The Chemistry of Paints and Painting is a free textbook on chemical aspects of painting. See the editorial for more information....

Mars Yellow

Synonyms: Mars Yellow, Mars Orange, Artificial Ochre, Jaune de Mars

This pigment is a kind of yellow ochre prepared artificially. It may be made by precipitating a salt of iron mixed with alum by means of caustic soda, or potash, or lime. The salts of iron used are either green vitriol (ferrous sulphate) or the ferric chloride. If green vitriol be employed the precipitate formed gradually becomes yellow on exposure to the air. Upon the proportion of alum mixed with the iron salt depends the depth of the yellow colour in the product, for the alumina precipitated with the iron hydrate acts as a diluent of the colour.
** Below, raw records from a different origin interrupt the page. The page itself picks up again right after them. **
scandium trialuminide (Al$_3$Sc) & Pm$\bar{3}$m & Cl interstitial migration & r²SCAN+rVV10 + harmonic transition-state theory on rescaled r²SCAN geometries and vibrations & not checked against measurements; most of the impurity would be trapped at vacancies, so a measured diffusivity would be lower & base-10 logarithm of the diffusivity D (m²/s) at 100 °C -14.1; base-10 logarithm of the diffusivity D (m²/s) at 400 °C -11.0; base-10 logarithm of the diffusivity D (m²/s) at 800 °C -9.7; activation energy for diffusion from the Arrhenius slope at 400 °C 0.50 eV; log₁₀ of the diffusivity prefactor in m²/s at 400 °C -7.3 \\
Ni$_2$Al$_3$ & P$\bar{3}$m1 & H interstitial migration, no tunneling, in the fastest direction, nearly isotropic & r²SCAN+rVV10 + harmonic transition-state theory on rescaled r²SCAN geometries and vibrations & not checked against measurements & base-10 logarithm of the diffusivity D (m²/s) at 100 °C -14.5; base-10 logarithm of the diffusivity D (m²/s) at 400 °C -10.7; base-10 logarithm of the diffusivity D (m²/s) at 800 °C -8.9; activation energy for diffusion from the Arrhenius slope at 400 °C 0.63 eV; log₁₀ of the diffusivity prefactor in m²/s at 400 °C -6.0 \\
palladium (Pd) & Fm$\bar{3}$m & N interstitial migration & r²SCAN + harmonic transition-state theory & this method missed its lab check on diffusivities; run without spin, though r2SCAN would give the crystal moments & base-10 logarithm of the diffusivity D (m²/s) at 100 °C -19.7; base-10 logarithm of the diffusivity D (m²/s) at 400 °C -13.9; base-10 logarithm of the diffusivity D (m²/s) at 800 °C -11.2; activation energy for diffusion from the Arrhenius slope at 400 °C 0.97 eV; log₁₀ of the diffusivity prefactor in m²/s at 400 °C -6.6 \\
aluminum (Al) & Fm$\bar{3}$m & F interstitial migration & r²SCAN+rVV10 + harmonic transition-state theory on rescaled r²SCAN geometries and vibrations & not checked against measurements; most of the impurity would be trapped at vacancies, so a measured diffusivity would be lower & base-10 logarithm of the diffusivity D (m²/s) at 100 °C -14.8; base-10 logarithm of the diffusivity D (m²/s) at 400 °C -11.3; base-10 logarithm of the diffusivity D (m²/s) at 800 °C -9.6; activation energy for diffusion from the Arrhenius slope at 400 °C 0.60 eV; log₁₀ of the diffusivity prefactor in m²/s at 400 °C -6.8 \\
TiSi & Pnma & B migration by the interstitial mechanism, in the fastest direction, along [010] & r²SCAN + harmonic transition-state theory & not checked against measurements; most of the impurity would be trapped at vacancies, so a measured diffusivity would be lower & base-10 logarithm of the diffusivity D (m²/s) at 100 °C -29.9; base-10 logarithm of the diffusivity D (m²/s) at 400 °C -19.4; base-10 logarithm of the diffusivity D (m²/s) at 800 °C -14.6; activation energy for diffusion from the Arrhenius slope at 400 °C 1.74 eV; log₁₀ of the diffusivity prefactor in m²/s at 400 °C -6.4 \\
rhodium silicide (RhSi) & Pnma & B interstitial migration, in the fastest direction, along [100] & r²SCAN + harmonic transition-state theory & not checked against measurements & base-10 logarithm of the diffusivity D (m²/s) at 100 °C -18.4; base-10 logarithm of the diffusivity D (m²/s) at 400 °C -13.0; base-10 logarithm of the diffusivity D (m²/s) at 800 °C -10.6; activation energy for diffusion from the Arrhenius slope at 400 °C 0.89 eV; log₁₀ of the diffusivity prefactor in m²/s at 400 °C -6.4 \\
NiSi & Pnma & S migration by the interstitial mechanism, at rest S takes a site of Ni and pushes that atom out, in the fastest direction, along [010] & PBEsol + harmonic transition-state theory on rescaled r²SCAN geometries and vibrations & not checked against measurements; the small cell strains the saddle, raising its energy; the barrier within one plane is at rougher settings; one saddle of the network is mostly a move of host atoms, with an assumed prefactor; an unconverged hop may be higher; a lower path may have been missed; most of the impurity would be trapped at vacancies, so a measured diffusivity would be lower & base-10 logarithm of the diffusivity D (m²/s) at 100 °C -25.5; base-10 logarithm of the diffusivity D (m²/s) at 400 °C -17.3; base-10 logarithm of the diffusivity D (m²/s) at 800 °C -13.4; activation energy for diffusion from the Arrhenius slope at 400 °C 1.37 eV; log₁₀ of the diffusivity prefactor in m²/s at 400 °C -7.0 \\
titanium disilicide (TiSi$_2$) & Cmcm & H interstitial migration, no tunneling, in the slowest direction, along [010] & RPBE + harmonic transition-state theory on rescaled r²SCAN geometries and vibrations & not checked against measurements; most of the impurity would be trapped at vacancies, so a measured diffusivity would be lower & base-10 logarithm of the diffusivity D (m²/s) at 100 °C -15.1; base-10 logarithm of the diffusivity D (m²/s) at 400 °C -10.7; base-10 logarithm of the diffusivity D (m²/s) at 800 °C -8.7; activation energy for diffusion from the Arrhenius slope at 400 °C 0.72 eV; log₁₀ of the diffusivity prefactor in m²/s at 400 °C -5.2 \\
* Sr2InTaO6 (#146): r²SCAN density 6.43 g/cm³, energy above competing phases 103 meV/atom, cohesive energy 5.97 eV/atom
* AgFe2Cl7 (#15): r2SCAN+U+rVV10 density 3.59 g/cm³, energy above competing phases 47 meV/atom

First-principles data

compound & symmetry & case & theory & result \\
\hline
orthorhombic Hg3BeSeTe3 & Amm2 & at 2 GPa & B3PW91 & calculated bandgap 0.96 eV \\
orthorhombic Cs2Te3 & Cmc21 & +2% uniaxial strain along [100] & r²SCAN & hole eff. mass (directional harmonic avg.) 1.349 m0; energy relative to the unstrained structure 0.822 meV/atom; uniaxial stress σ (positive in tension) 0.294 GPa \\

When lime is used as a precipitant for the iron compound (if this be green vitriol or ferric sulphate), calcium sulphate, that is, gypsum, comes down along with the ferric hydrate and basic ferric sulphate, and serves to lighten the colour.

By submitting the different varieties of Mars yellow to various degrees of heat, with or without a little nitre, a number of products of different hues are obtained, including Mars orange, Mars red, Mars brown, and Mars violet. All these preparations require very thorough washing to fit them for use on the palette of the artist.

The Mars colours are permanent when carefully prepared and thoroughly purified from soluble salts. They seem sometimes to have a slightly injurious effect upon a few of the best semi-permanent pigments of organic origin, such as the madder colours. This action may be due to the ferric hydrate in them combining with the colouring matter, and displacing some of the alumina previously united with it. In this direction it is probable that Mars yellow will be more active than the deeper-coloured pigments produced by calcining it at various temperatures.